Findings supported through this research program should lead to tools and applications that guide management decisions for commercial, recreational, and non-consumptive uses of Chesapeake Bay living resources to support vibrant coastal communities and economies.
This research program has previously addressed timely management questions and research needs as identified by the science and resource management community. For example, multiple research projects focused on blue catfish (Ictalurus furcatus) from 2011-2014 in response to fishery managers and stakeholders expressing concern about the potential ecological impact of this non-native species on the Bay ecosystem. Funded research included diet and growth studies that directly informed work of the Chesapeake Bay Invasive Catfish Task Force. More recently, several studies were funded as part of the Oyster Reef Ecosystem Services (ORES) project. These projects seek to quantify the ecosystem service benefits of tributary-scale oyster restoration projects.
This FY17 Request for Proposals will focus on forage species and their habitats. Focus and interest in forage species has grown over the past several years among both the management community and fisheries stakeholders in the Bay and along the Atlantic Coast. The 2014 Chesapeake Bay Watershed Agreement includes a forage outcome that highlights the importance of forage species in the Chesapeake Bay. In support of this outcome, the Chesapeake Bay Program’s Sustainable Fisheries Goal Implementation Team (Fisheries GIT) developed an associated management strategy and workplan that document efforts to better understand the role of forage species in the Chesapeake Bay ecosystem. One of these efforts was a Forage Workshop (funded by the Scientific and Technical Advisory Committee (STAC) of the Chesapeake Bay Program (CBP)) held in November 2014. The workshop defined what taxa constitute the forage base (species, groups, etc.), discussed how the scientific community can begin to quantify Chesapeake forage, identified existing data and data gaps, suggested potential forage indicators and discussed management applications. Information about the CBP Forage Fish outcome, management strategy, and workplan, can be found here: http://www.chesapeakebay.net/managementstrategies/strategy/forage_fish
Deadline: Jan. 19, 2017
Eligible applicants are institutions of higher education, non-profit or for-profit organizations, U.S. territories, and state, local and Native American tribal governments. Applications from individuals, federal agencies, or employees of federal agencies will not be considered. Individuals and federal agencies are strongly encouraged to work with states, non-governmental organizations, municipal and county governments, and others that are eligible to apply.

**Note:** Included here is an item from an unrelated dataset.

[0.04, 0.04, 11.8, 11.7, 11.6], "optB88-vdW": [0.06, 0.06, 11.6, 11.6, 11.5], "RPBE": [-0.01, 0.0, 12.3, 12.1, 12.0], "log10_prefactor": 12.1}, {"step": "Ru* → Ru(s)", "reaction_energy_eV": {"rev-vdW-DF2": -1.54, "r²SCAN+rVV10": -1.83, "optB88-vdW": -1.37, "RPBE": -1.11}}, {"step": "Ru(s) + Al* → RuAl(s)", "reaction_energy_eV": {"rev-vdW-DF2": -2.03, "r²SCAN+rVV10": -2.45, "optB88-vdW": -1.98, "RPBE": -2.0}}]}, {"dose": "Al(C2H5)3", "sum": "1/5 RuAl(s) + Al(C2H5)3(g) → 1/5 RuAl6(s) + 3/2 C2H4(g) + 3/2 C2H6(g)", "steps": [{"step": "Al(C2H5)3(g) → Al(C2H5)3*", "rev-vdW-DF2": [-1.69, 0.0, 4.9, 4.8, 4.8], "r²SCAN+rVV10": [-1.89, 0.0, 4.9, 4.8, 4.8], "optB88-vdW": [-1.69, 0.0, 4.9, 4.8, 4.8], "RPBE": [-0.3, 0.0, 1.1, 0.7, 0.5]}, {"step": "Al(C2H5)3* → Al(C2H5)2* + C2H5*", "rev-vdW-DF2": [0.29, 0.79, 5.4, 6.8, 7.8], "r²SCAN+rVV10": [0.48, 0.95, 3.7, 5.4, 6.6], "optB88-vdW": [0.25, 0.74, 5.9, 7.2, 8.2], "RPBE": [0.01, 0.7, 6.3, 7.6, 8.5], "bonds_at_the_saddle": "Al–C 3.75 Å", "log10_prefactor": 13.7}, {"step": "Al(C2H5)2* → Al(C2H5)* + C2H5*", "rev-vdW-DF2": [0.24, 0.5, 7.5, 8.4, 9.0], "r²SCAN+rVV10": [0.53, 0.82, 4.1, 5.6, 6.6], "optB88-vdW": [0.23, 0.45, 8.0, 8.8, 9.4], "RPBE": [0.19, 0.63, 6.2, 7.3, 8.1], "bonds_at_the_saddle": "Al–C 3.59 Å", "log10_prefactor": 12.8}, {"step": "Al(C2H5)* → Al* + C2H5*", "rev-vdW-DF2": [-0.23, 0.14, 10.9, 11.1, 11.3], "r²SCAN+rVV10": [-0.06, 0.36, 8.5, 9.2, 9.6], "optB88-vdW": [-0.3, 0.06, 11.7, 11.8, 11.9], "RPBE": [-0.33, 0.2, 10.3, 10.6, 10.9], "bonds_at_the_saddle": "Al–C 3.08 Å", "log10_prefactor": 12.3}, {"step": "C2H5* → C2H4* + H*", "times": "3/2", "rev-vdW-DF2": [0.47, 1.22, 1.1, 3.2, 4.7], "r²SCAN+rVV10": [0.74, 1.33, 0.0, 2.3, 3.9], "optB88-vdW": [0.39, 1.21, 1.3, 3.4, 4.9], "RPBE": [0.5, 1.26, 0.7, 2.9, 4.4], "bonds_at_the_saddle": "C–H 2.02 Å", "log10_prefactor": 14.0}, {"step": "C2H5* + H* → C2H6*", "times": "3/2", "rev-vdW-DF2": [-0.05, 1.35, -1.5, 1.0, 2.8], "r²SCAN+rVV10": [-0.27, 1.17, 0.5, 2.7, 4.2], "optB88-vdW": [0.04, 1.53, -3.3, -0.5, 1.5], "RPBE": [-0.2, 1.51, -3.1, -0.3, 1.6], "bonds_at_the_saddle": "C–H 1.53 Å", "log10_prefactor": 12.9}, {"step": "C2H4* → C2H4(g)", "times": "3/2", "rev-vdW-DF2": [0.94, 0.94, 6.8, 8.5, 9.7], "r²SCAN+rVV10": [0.81, 0.81, 8.2, 9.6, 10.6], "optB88-vdW": [1.02, 1.02, 6.0, 7.8, 9.1], "RPBE": [0.5, 0.5, 11.5, 12.4, 12.9], "log10_prefactor": 16.8}, {"step": "C2H6* → C2H6(g)", "times": "3/2", "rev-vdW-DF2": [0.2, 0.2, 11.9, 12.1, 12.2], "r²SCAN+rVV10": [0.21, 0.21, 11.8, 12.0, 12.1], "optB88-vdW": [0.25, 0.25, 11.4, 11.7, 11.8], "RPBE": [-0.08, 0.0, 13.0, 13.1, 13.1], "log10_prefactor": 13.9}, {"step": "1/5 RuAl(s) + Al* → 1/5 RuAl6(s)", "reaction_energy_eV": {"rev-vdW-DF2": -0.96, "r²SCAN+rVV10": -1.25, "optB88-vdW": -0.89, "RPBE": -0.92}}]}]}, "competing_reactions": {"fastest_steps_of_each_reactant_and_ligand": {"Ru(EtCp)2*": [{"step": "Ru(EtCp)2* → Ru(EtCp)2(g)", "rev-vdW-DF2": [0.75, 0.75, 10.1, 11.3, 12.2], "r²SCAN+rVV10": [0.79, 0.79, 9.7, 11.0, 11.8], "optB88-vdW": [0.88, 0.88, 8.7, 10.2, 11.2], "RPBE": [-0.29, 0.0, 13.0, 13.1, 13.1], "log10_prefactor": 17.9}, {"step": "Ru(EtCp)2* → Ru(cyclo[C(CHCH3)CHCHCHCH])(EtCp)* + H*", "values": "as above"}, {"step": "Ru(EtCp)2* + H* → Ru(EtCp)* + EtCpH*", "note": "Its top isn't a converged saddle, but is held where a learned potential's was.", "rev-vdW-DF2": [-1.8, 2.28, -10.3, -6.3, -3.5], "r²SCAN+rVV10": [-1.56, 2.4, -11.6, -7.4, -4.5], "optB88-vdW": [-1.84, 2.31, -10.6, -6.6, -3.8], "RPBE": [-1.22, 2.72, -15.0, -10.2, -6.9], "log10_prefactor": 13.7}], "Al(C2H5)3*": [{"step": "Al(C2H5)3* → Al(C2H5)2* + C2H5*", "values": "as above"}, {"step": "Al(C2H5)3* → Al(C2H5)3(g)", "rev-vdW-DF2": [1.69, 1.69, 2.0, 5.0, 7.1], "r²SCAN+rVV10": [1.89, 1.89, -0.1, 3.2, 5.6], "optB88-vdW": [1.69, 1.69, 2.0, 5.0, 7.1], "RPBE": [0.3, 0.3, 13.0, 13.1, 13.1], "log10_prefactor": 19.9}], "(EtCp)*": [{"step": "(EtCp)* → cyclo[C(CHCH3)CHCHCHCH]* + H*", "rev-vdW-DF2": [-0.32, 1.01, 3.4, 4.9, 6.0], "r²SCAN+rVV10": [-0.14, 1.04, 3.0, 4.6, 5.8], "optB88-vdW": [-0.37, 1.08, 2.5, 4.2, 5.4], "RPBE": [-0.14, 1.28, 0.4, 2.5, 4.0], "bonds_at_the_saddle": "C–H 1.58 Å", "log10_prefactor": 13.8}], "C2H5*": [{"step": "C2H5* → C2H4* + H*", "values": "as above"}, {"step": "C2H5* → CH3CH* + H*", "rev-vdW-DF2": [0.83, 1.86, -5.5, -2.3, 0.0], "r²SCAN+rVV10": [1.1, 1.93, -6.2, -2.9, -0.5], "optB88-vdW": [0.76, 1.96, -6.5, -3.2, -0.8], "RPBE": [0.85, 2.0, -6.9, -3.4, -1.0], "bonds_at_the_saddle": "C–H 1.53 Å", "log10_prefactor": 14.1}, {"step": "C2H5* → CH2* + CH3*", "rev-vdW-DF2": [0.43, 2.32, -10.3, -6.1, -3.2], "r²SCAN+rVV10":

This solicitation announces that approximately $500,000 may be available in FY 2017 in award amounts to be determined by the proposals and available funds. Funding is anticipated to maintain cooperative agreements for up to 2 years duration, but is dependent on funding made available annually by Congress. NOAA does not anticipate supporting project proposals requesting federal funding less than $25,000 annually or greater than $125,000 annually.